BTW, show me a laptop twith RX 480 in the same weight and performance level... oh wait, they don't exist. And the reason they don't exist is because RX 480 is a power-guzzling heat-emitting POS.
First not its not the first generation, there were GTX 980 laptops with Full GTX 980's and M variants in the same lineup.
Second, these are note the highest end cards from the generation. That would be the Titan X and soon to be GTX 1080ti.
The "M" variants of GPU's were essentially just the higher end GPU's (most of the time the second highest chip) with changes to the clock speeds and boards. Hence why chips like the GTX 680m were very similarly specced to the desktop counterparts (GTX 670 in this case) but with reduced clocks (Though the highest chip was kept out of the loop and some custom variants with more cores enabled or similar were released later like the GTX 680MX). Same goes for these chips as you will notice while the boost peak is the same however the base is lower because the chip has to be able to reduce its power consumption some of which comes from the difference in cooling solutions and such. They are still custom mobile variants, Nvidia just dropped the "M" and allowed the higher chip to be in the lineup due to improvements over the years and the demands of mobile gaming.
The chips (GTX 1080/1070 and others) are still rated for a ~150watt TDP range depending on the chip with this new design/standards for these mobile laptops (Though I have not seen much published regarding actual power consumption yet of these chips). Supposedly the GTX 980 for laptops (Not 980M) could eat up to 200 watts with overclocking though Boost limits it from what I read. So its not even close to a stretch that an RX 480 laptop could come out if they so pleased to release it though their focus has been on the middle grounds even there and they could easily cut a small amount of the clock speeds and such to get the power down just like Nvidia still does...
On to the subject...
I love these single slot cards, really want one in a low profile variant though I doubt it would be possible. They do for the GTX 1050ti, maybe they can do a GTX 1060 like that even if its the 3gb variant.

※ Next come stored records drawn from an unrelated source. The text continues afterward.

# Estimates from a network trained on simulations for real and hypothetical materials (not first-principles results)

With ML-r²SCAN+rVV10 with HSE06 band edges, we obtain for the RuO₂ (110)–Bi₂Te₃ monolayer interface (remark: this method failed a lab check) an n-type Schottky barrier of -0.15 eV.
With ML-r²SCAN with HSE06 band edges, we obtain for a native molybdenum interstitial in Ge₃MoN₄ [No. 31] (remark: further charges may be stable) a transition level ε(0/+) measured from the VBM of 1.03 eV.
Calculations on a neutral Ir vacancy in IrPd2Bi4 [C2/m] (Ir-rich) with ML-r²SCAN yield an E_form of 0.31 eV.
Calculations on Ni2P2Se3S3 [P42/m] with ML-HSE06 yield an estimated E_gap of 2.30 eV.
With ML-r²SCAN, we obtain for the NiSi/N-terminated diamond (111) interface an interfacial energy γ of 4.95 J/m^2.
With ML-r²SCAN, we obtain for a dilute Ba solute in Rh [P63/mmc] an impurity solution energy relative to its pure element of 3.95 eV.
With ML-r²SCAN, we obtain for the (11-21) surface of Lu13Nb3Te8O43 [P-31m] an IP of 5.71 eV.
Calculations on a SiGe (Ge fraction 0.78125)/SiGe (Ge fraction 0.75) heterostructure, (001) orientation, at the in-plane lattice constant of Si₀.₈₇₅Sn₀.₁₂₅ with ML-HSE06 + SOC (remark: this method failed a lab check) yield a valence-band offset (first layer minus the second layer) of 0.04 eV.
Calculations on a substitutional potassium impurity at the barium site in barium indium aluminum telluride (BaInAlTe₄) [No. 12] with ML-DD-RSH-CAM (remark: further charges may be stable) yield a transition level ε(-/0) measured from the VBM of 0.18 eV.
Calculations on KBr (100) covered by WSe₂ (0001) with ML-r²SCAN+rVV10 with HSE06 band edges yield a valence-band offset (film minus the substrate) of 1.60 eV.
With ML-r²SCAN, we obtain for hafnium lanthanum bismuth oxide glass (Hf₀.₆₁La₀.₂₁Bi₀.₁₈O₁.₈₀₅) (remark: a learned potential made the glass) a zero-frequency dielectric constant of 22.2.
Calculations on a Ru₃Zn gate electrode on a-HfO₂ with ML-r²SCAN (remark: a learned potential made the glass) yield an unrelaxed work of separation of 1.64 J/m^2.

formula & symmetry & method & predicted absorption threshold measured from the band-gap energy [eV] \\
\hline
monoclinic BiAgF₃ & P2₁/m & ML-r2SCAN shifted to the HSE06 gap & 0.39 \\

{"formula": "tetragonal Zn2LaAu2", "sg": "P4/mbm, tetragonal", "xc": "ML-r²SCAN", "daylight through a 10 nm film [%]": 27.4}
{"formula": "tetragonal TmOI(001) on a kesterite Cu2CdSnS4(100) substrate", "xc": "ML-r2SCAN+rVV10 with HSE06 band edges", "remark": "4f levels left out", "conduction offset (film less substrate) [eV]": 2.67}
Machine-learning estimates (not first-principles results).

When W6CdBe6Mg2Ca7 (space group #47) is calculated with ML-r2SCAN+rVV10, the Young modulus is 81 GPa.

You do realize that most of the LN2 Records was done on a specifically designed cards, right? While the score and milestone is impressive for enthusiasts and hardcore Pro overclocker, it was NOT there to impress YOU.
It is to prove that a certain design aspect(VRM and PCB for example) of the card WORKS to further improve overclockability. Sometimes, these kind of fine-tuning can't be tested on air or water, and need specifically to be tested on exotic cooling(Single-stage, LN2, LHe) just to see how far the silicon could be pushed.
Therefore, with these LN2 Tests, the manufacturer can search for something to improve their design, create a better Graphics card with more durability, better overclockability, better tuning software, and finally make a FAR better graphics card for those "Air and Liquid Cooled" usage scenarios you mentioned above.
If you looked closer to what Galax has done specifically on the GTX 1060 HOF Card , you might be able to see that their handpicked VRAM IC + new PCB design managed to get the GDDR5 on the 1060 to go up to 2600Mhz+ bench-able, stable. That's GDDR5 10Gbps+, not GDDR5X. Now if that design could be implemented in the next-gen Hardware, wouldn't it benefit ALL users to get better performance ?
Looking only at the surface won't get you far man, look behind the scenes once in a while.
But well said.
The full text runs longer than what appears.